In 2015, one of Harvard’s elite social clubs admitted nine female members. This week, they were ejected, making the Fox Club all-male once more.
The Harvard Crimson reports that the Fox Club’s graduate panel has revoked “provisional membership,” a conditional admittance under which those nine female members were accepted. At the time, several male students accepted provisional membership in solidarity, and only they have been invited to re-apply, according to screenshots of correspondence obtained by the Crimson. In the messages, Fox Club undergraduate president Daniel T. Skarzynski writes that graduate board president Hugh M. Nesbit has ended provisional membership across the board:
“For the concerned parties, [Nesbit] also said that if you’d like to be re-considered for membership, you should send an email to that effect… and that the grad board will vote individually,” Skarzynski wrote. “However, he said this invite for reapplication does not apply to female members until such a time as the club votes successfully to add women to its membership.”
According to the Boston Globe, the Fox Club has failed to obtain the two-thirds majority necessary on a vote to include women numerous times, but some members are additionally upset because the opportunity for the graduate board to vote again, just a few months ago at their spring dinner, was not taken.
The Fox Club’s decision comes just before the arrival of the Class of 2021, the first group of students to be affected by Harvard’s controversial new policy to penalize Finals Clubs and Greek organizations that don’t convert to being gender neutral. The policy was established by University President Drew G. Faust in response to a report on sexual assault and rape culture on campus, according to the Crimson:
“Although the fraternities, sororities, and final clubs are not formally recognized by the College, they play an unmistakable and growing role in student life, in many cases enacting forms of privilege and exclusion at odds with our deepest values,” Faust wrote. “The College cannot ignore these organizations if it is to advance our shared commitment to broadening opportunity and making Harvard a campus for all of its students.”
The decision was met with pushback from members of women-only organizations as well, as it will prevent them from receiving dean recommendations or being able to apply for the Rhodes or Marshall scholarships.

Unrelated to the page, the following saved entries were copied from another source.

Values estimated by a neural network for real and hypothetical materials (not first-principles results).

barium zirconium sulfide (BaZrS3) in Pnma, chlorine incorporated on the sulfur sublattice by ML-r2SCAN+rVV10 with HSE06 band edges (remark: further charges may be stable) → transition level above valence band (+1/0) 1.78 eV
interface of NaSbO3 with PbTi0.75Hf0.25O3, coherently strained to (001)-oriented KTa0.75Nb0.25O3 by an ML model of a dielectric-dependent hybrid + spin-orbit coupling (remark: this method failed a lab check) → hole barrier from the first layer into the second -1.61 eV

Values estimated by a neural network for possibly hypothetical materials (not simulated directly):

crystal & space group & case & method & remark & result \\
\hline
Ba2Ga6O11 & Pnnm, no. 58 & C substitutional on O (C_O), at the chemical potential limit most favorable to the defect & ML-r²SCAN with HSE06 band edges & further charges may be stable & ΔH_f (E_F = E_VBM + E_g/2) 3.90 eV \\
Al14O16(SeO4)5 & C2 & interstitial O & ML-DD-RSH-CAM & further charges may be stable & transition level ε(0/1+) measured from the VBM 2.99 eV \\
YPtCuAu & F-43m, no. 216 & - & ML-HSE06 & - & predicted bandgap 0.00 eV \\
Dy3GaC3 & P3m1, no. 156 & - & ML-r²SCAN+D4 & - & bulk modulus B 98 GPa \\
HgIn2Te4 & I-4, no. 82 & - & ML-G0W0 with spin-orbit coupling & - & predicted bandgap 1.20 eV \\
W2Ru3Zn & P-3m1 & (11-23) surface & ML-r2SCAN & - & WF 4.50 eV \\
rhombohedral LaCuO3 (01-12) on top of cubic CaS (100) & - & - & ML-r²SCAN+rVV10 with HSE06 band edges & this method failed a lab check & n-type Schottky barrier 2.43 eV \\
Sr2Zn2TeSe3 & C2, no. 5 & - & ML-HSEsol & - & high-frequency dielectric constant ε_∞ 5.60 \\
Mg8Hg4Zn3BeS16 & P1, no. 1 & temperature: 300 & ML-r2SCAN & - & r2SCAN-BTE orientationally averaged lattice thermal conductivity at 300 K in the isotopically pure limit 2.35 W/m·K \\
Mg4SiN4 & P21/m & - & ML-r²SCAN and HSE06 & - & total (electronic + ionic) dielectric constant 12.2 \\
Cs2TiTe3O12 & R-3m, no. 166 & - & ML-r2SCAN & - & electronic part of the relative permittivity at the r²SCAN level 4.05 \\
Al0.375Ga0.625As0.4375P0.5625/In0.875Al0.125As0.1875P0.8125 on InP(001) & - & - & ML-HSE06+SOC & this method failed a lab check & conduction band offset E_c(In0.875Al0.125As0.1875P0.8125) − E_c(Al0.375Ga0.625As0.4375P0.5625) -0.15 eV \\
face-centered cubic Pd & - & dilute Co dopant & ML-r2SCAN & - & solution energy relative to the elemental solute -0.13 eV \\
cubic PaN (110) on top of hexagonal ZnS (0001)A [4H polytype] & - & - & ML-r²SCAN+rVV10 with HSE06 band edges & this method failed a lab check & n-type Schottky barrier 1.15 eV \\
Ca2RhIr3As4 & P-4m2, no. 115 & - & ML-HSE06 & - & predicted bandgap 0.00 eV \\
Hf4Ta2Ga3C3 & C2/c, no. 15 & - & ML-r2SCAN & - & formation energy per atom -0.80 eV per atom \\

Estimates, from a fitted model

For each compound: ML-estimated melting temperature [K]; ML-estimated enthalpy of formation [eV/atom]; ML-estimated highest phonon frequency [cm-1]
ZrSnP: 1600 -0.98 320
Ca0.08Pb0.92O1.968: 1300 -1.07 650
BrF6FeK2Pb: 870 -2.52 530
Co3Rh: 1700 -0.02 250
NdOs: 1800 -0.12 220
LiPb2Cl5: 720 -1.44 270
monoclinic AsPbSe3 (P2_1/c): 820 -0.28 260
CaSb: 1500 -1.03 210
# Machine-learning estimates for known or invented materials (not first-principles results)

[ML-HSE06] H5Mg2Rh (space group P4/nmm): predicted band gap = 0.55 eV
[ML-HSE06] AsCuSiTi (space group P4/nmm): predicted band gap = 0.00 eV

The Boston Globe reports that a committee was formed to review and perhaps reconfigure the policy, and they’re expected to release their decision this month.
There are also conspiracy theories that the university’s plan to influence social clubs is actually a real estate grab for high-priced mansions owned by the clubs around campus. The all-male Fly Club hired attorneys in September of 2016 in anticipation of battling it out with administrators. One Fly Club member wrote to the Boston Globe in an email, “The path forward seems clear: Acquiesce to the administration’s baseless and open-ended demands and eventually forfeit club property, or defend your rights as legally independent Massachusetts corporations.”